§ **WHAT TO DO**:
List every keyword given in the "Keywords" field of the text on the CD-Buffer framework, in the order shown there.

CD-Buffer: Complementary Dual-Buffer Framework for Test-Time Adaptation in Adverse Weather Object Detection¶

Conference: CVPR 2026 arXiv: 2603.26092 Code: Website Area: Object Detection Keywords: Test-time adaptation, adverse weather, object detection, channel adaptation, additive-subtractive complementarity

TL;DR¶

This paper proposes the CD-Buffer framework, which drives complementary collaboration between a subtractive buffer (channel suppression) and an additive buffer (lightweight adapter compensation) via a unified domain discrepancy measure, enabling robust test-time object detection adaptation across adverse weather conditions of varying severity.

Background & Motivation¶

Background: Test-time adaptation (TTA) addresses domain shift by updating source-pretrained models online, without offline retraining or target labels. Existing TTA methods fall into two paradigms: additive methods (introducing lightweight modules to learn target-specific adjustments) and subtractive methods (removing domain-sensitive channels).

Limitations of Prior Work: Additive methods (e.g., BufferTTA) perform well under moderate domain shift but struggle to recover under severe degradation; subtractive methods (e.g., PruningTTA) excel under severe shift but over-prune recoverable useful information under moderate shift. Each paradigm is effective only within a limited range of conditions.

Key Challenge: In real-world scenarios, different feature channels within the same image may experience varying degrees of domain shift — some channels are severely degraded and require suppression, while others need only minor adjustment. Existing methods apply uniform treatment to all channels, failing to accommodate this heterogeneity.

§ **RECORDED INFORMATION**:
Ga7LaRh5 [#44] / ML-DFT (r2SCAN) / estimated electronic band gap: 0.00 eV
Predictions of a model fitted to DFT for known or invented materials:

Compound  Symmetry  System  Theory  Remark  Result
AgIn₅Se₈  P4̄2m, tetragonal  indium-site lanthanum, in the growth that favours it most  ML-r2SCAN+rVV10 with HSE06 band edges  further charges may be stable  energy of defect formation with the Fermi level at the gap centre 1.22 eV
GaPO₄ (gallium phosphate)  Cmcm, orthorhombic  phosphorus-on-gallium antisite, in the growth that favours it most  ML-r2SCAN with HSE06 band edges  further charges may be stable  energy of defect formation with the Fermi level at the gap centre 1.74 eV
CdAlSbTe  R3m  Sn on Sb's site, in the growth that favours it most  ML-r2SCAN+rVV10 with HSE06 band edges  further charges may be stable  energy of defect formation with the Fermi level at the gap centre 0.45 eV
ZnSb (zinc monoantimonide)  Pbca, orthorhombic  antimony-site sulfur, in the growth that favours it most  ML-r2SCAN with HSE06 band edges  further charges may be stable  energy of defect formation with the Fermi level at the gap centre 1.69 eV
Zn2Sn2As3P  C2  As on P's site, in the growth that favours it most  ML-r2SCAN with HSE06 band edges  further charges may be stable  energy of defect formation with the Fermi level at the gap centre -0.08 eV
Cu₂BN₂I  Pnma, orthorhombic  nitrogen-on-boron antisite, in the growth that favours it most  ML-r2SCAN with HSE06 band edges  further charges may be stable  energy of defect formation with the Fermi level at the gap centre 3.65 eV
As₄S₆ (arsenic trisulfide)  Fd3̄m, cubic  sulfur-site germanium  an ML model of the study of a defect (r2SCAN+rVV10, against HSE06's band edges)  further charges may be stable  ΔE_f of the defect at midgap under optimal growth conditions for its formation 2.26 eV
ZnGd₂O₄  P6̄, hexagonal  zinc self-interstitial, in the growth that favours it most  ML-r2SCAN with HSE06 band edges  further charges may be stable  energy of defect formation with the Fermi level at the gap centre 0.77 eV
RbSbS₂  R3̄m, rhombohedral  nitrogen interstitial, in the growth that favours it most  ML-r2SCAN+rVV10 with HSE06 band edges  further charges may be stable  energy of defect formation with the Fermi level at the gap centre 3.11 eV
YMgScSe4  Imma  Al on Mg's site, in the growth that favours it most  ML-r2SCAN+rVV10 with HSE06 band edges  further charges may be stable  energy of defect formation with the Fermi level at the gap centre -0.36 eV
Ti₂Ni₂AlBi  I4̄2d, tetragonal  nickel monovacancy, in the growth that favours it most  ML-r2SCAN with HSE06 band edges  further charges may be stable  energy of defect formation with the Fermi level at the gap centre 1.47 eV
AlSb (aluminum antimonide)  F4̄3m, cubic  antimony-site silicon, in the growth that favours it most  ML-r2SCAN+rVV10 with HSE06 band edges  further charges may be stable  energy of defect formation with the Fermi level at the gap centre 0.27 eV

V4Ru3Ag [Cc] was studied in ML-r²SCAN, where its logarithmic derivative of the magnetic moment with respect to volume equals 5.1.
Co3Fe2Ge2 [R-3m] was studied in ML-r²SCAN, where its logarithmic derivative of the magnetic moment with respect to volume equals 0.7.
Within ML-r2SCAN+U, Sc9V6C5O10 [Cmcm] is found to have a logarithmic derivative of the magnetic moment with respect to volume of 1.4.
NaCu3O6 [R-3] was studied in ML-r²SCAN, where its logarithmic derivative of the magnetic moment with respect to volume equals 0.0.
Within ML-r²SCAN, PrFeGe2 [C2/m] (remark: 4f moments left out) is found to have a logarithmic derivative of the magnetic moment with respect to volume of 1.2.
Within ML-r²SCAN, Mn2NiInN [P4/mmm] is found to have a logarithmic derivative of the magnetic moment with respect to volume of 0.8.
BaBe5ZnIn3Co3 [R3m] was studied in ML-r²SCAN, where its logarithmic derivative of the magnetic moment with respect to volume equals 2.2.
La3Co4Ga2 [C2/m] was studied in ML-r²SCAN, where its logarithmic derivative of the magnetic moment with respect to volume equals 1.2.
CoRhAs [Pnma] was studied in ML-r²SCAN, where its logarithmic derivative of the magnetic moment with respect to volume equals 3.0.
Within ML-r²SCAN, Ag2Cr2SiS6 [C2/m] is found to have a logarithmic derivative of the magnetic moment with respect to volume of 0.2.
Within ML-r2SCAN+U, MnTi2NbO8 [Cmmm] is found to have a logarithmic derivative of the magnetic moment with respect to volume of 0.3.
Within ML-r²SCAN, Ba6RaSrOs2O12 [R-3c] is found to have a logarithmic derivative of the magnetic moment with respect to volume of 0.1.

...

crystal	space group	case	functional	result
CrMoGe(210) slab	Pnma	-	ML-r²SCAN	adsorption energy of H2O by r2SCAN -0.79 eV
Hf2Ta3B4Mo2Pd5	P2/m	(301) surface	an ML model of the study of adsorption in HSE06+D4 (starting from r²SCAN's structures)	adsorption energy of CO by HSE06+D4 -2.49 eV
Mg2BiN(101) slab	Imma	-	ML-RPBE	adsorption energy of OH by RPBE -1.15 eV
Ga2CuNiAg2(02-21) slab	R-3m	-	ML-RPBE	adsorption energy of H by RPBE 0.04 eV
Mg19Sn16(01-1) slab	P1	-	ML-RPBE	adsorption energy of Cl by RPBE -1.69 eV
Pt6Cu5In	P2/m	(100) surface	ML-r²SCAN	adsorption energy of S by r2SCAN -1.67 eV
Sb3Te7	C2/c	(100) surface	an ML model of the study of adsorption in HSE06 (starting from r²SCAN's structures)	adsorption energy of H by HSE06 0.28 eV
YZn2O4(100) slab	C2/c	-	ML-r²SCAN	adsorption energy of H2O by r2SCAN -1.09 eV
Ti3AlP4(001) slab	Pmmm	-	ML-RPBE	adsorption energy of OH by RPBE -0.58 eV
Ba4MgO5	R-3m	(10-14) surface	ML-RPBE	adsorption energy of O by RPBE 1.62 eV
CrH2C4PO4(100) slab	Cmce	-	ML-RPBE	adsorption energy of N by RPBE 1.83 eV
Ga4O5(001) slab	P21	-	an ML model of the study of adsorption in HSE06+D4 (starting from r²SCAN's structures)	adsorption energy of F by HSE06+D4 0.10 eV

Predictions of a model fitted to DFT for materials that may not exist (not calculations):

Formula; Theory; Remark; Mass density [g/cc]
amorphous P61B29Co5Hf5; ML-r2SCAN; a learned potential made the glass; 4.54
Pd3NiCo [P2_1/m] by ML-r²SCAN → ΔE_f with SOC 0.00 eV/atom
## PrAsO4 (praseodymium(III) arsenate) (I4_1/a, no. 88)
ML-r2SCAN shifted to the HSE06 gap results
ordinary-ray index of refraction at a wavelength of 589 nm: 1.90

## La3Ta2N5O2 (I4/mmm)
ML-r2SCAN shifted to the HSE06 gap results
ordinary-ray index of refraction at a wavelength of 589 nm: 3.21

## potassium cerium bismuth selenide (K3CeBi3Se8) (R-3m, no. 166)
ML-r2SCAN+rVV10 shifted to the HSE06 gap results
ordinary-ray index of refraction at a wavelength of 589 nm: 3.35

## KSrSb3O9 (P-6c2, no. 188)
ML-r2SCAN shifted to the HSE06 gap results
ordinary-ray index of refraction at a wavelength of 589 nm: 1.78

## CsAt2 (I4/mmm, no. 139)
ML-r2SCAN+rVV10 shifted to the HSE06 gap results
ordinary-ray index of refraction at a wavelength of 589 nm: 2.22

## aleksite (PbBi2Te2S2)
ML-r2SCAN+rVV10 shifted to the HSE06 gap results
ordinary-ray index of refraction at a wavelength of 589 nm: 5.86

...

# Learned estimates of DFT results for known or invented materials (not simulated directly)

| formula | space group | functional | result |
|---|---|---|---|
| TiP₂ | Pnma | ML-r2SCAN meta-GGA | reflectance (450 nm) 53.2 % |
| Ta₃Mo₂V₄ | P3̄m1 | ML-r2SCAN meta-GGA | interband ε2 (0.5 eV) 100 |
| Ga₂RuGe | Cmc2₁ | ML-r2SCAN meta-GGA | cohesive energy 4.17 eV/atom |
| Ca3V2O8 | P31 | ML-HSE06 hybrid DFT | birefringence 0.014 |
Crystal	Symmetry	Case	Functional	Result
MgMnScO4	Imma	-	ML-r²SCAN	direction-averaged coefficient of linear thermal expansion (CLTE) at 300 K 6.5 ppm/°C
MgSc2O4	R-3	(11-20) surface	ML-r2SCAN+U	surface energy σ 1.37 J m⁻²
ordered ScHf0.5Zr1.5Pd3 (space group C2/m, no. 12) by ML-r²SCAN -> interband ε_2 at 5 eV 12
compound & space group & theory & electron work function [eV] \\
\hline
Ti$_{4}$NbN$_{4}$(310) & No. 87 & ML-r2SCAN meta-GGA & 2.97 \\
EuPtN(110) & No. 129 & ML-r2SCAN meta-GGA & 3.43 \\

§ **TASK RESULT**:
- Test-time adaptation
- adverse weather
- object detection
- channel adaptation
- additive-subtractive complementarity